The catch-22 of data privacy regulation

By Andrew Blustein, Reporter

June 17, 2019 | 4 min read

Privacy regulations are coming, and walled gardens are writing the laws.

Attribution modeling is at the mercy of privacy regulations

Attribution modeling is at the mercy of privacy regulations

According to the New York Times, tech giants Google, Facebook and Amazon spent a combined $55m on lobbying last year, more than double their combined spend in 2016.

A year out from GDPR in Europe and closing in on California’s consumer privacy act and the inevitable federal legislation, the advertising trioply is essentially helping to write the laws that are supposed to put them in check.

In a discussion on audience targeting during The Drum’s Programmatic Punch in New York, Spring Lake Equity Partners founding partner Dan MacKeigan said: “You have to look at who will have the most influence on the regulators, and in my mind it's the big platform companies. They will probably benefit from regulation.”

Gartner analyst and research vice-president Andrew Frank said these giant walled gardens have created an environment where smaller companies are “more cautious and at risk if they use personal data.”

“It's created higher walls around their gardens,” said Frank, who sees this continuing in the US. “There's a lot of regulatory momentum and the fact that these companies are likely to be able to influence the direction of that momentum suggests that they're likely to continue to dominate the rule-making environment.”
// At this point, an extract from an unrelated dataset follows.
La4FeSb2Se10 (space group Pbcm) / DFT (LDA) / μ<sub>spin</sub>(Fe): 2.81 Bohr magnetons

Frank described this as a “catch-22” of privacy regulation, where the rules set in place to reign in the likes of Google and Facebook only serve to benefit them, and the data behemoths then turn around to influence legislation further.

Antitrust regulation could prove to be the only defense against Google, Facebook and Amazon’s seemingly insurmountable collection of data. As calls to break up the tech giants intensify, MacKeigan said, for example, forcing Google to divest from Gmail could level the playing field.

“If they are forced to divest Gmail, then it completely breaks down whole first-party data, because they get first-party data primarily because you're in Gmail and you don't realize that you're opted-in to every other piece of Google. If you have to divest the [email service providers], then that breaks down your whole system,” said MacKeigan.

In its pitch as a privacy-first company, Apple unveiled its own sign-in feature that seemingly offers the same internet-wide, opt-in tracking functionality that would benefit the company’s first-party data collection.

For now, if marketers believe the likes of Google and Facebook are to remain in control, Frank suggested to focus on “walled garden-based attribution”.

“You aren't going to able to resolve identity between the Google world and Facebook world, so you're just going to have to do attribution as those you are dealing with separate countries,” said Frank.

In general, Winterburry Group managing director Michael Harrison said advertisers can't "pass up" good data on the way to great, as aggregated and probabilistic data sets are still useful attribution models, just at the segment level.

"We're just not getting down to the granular level we have right now," said Harrison.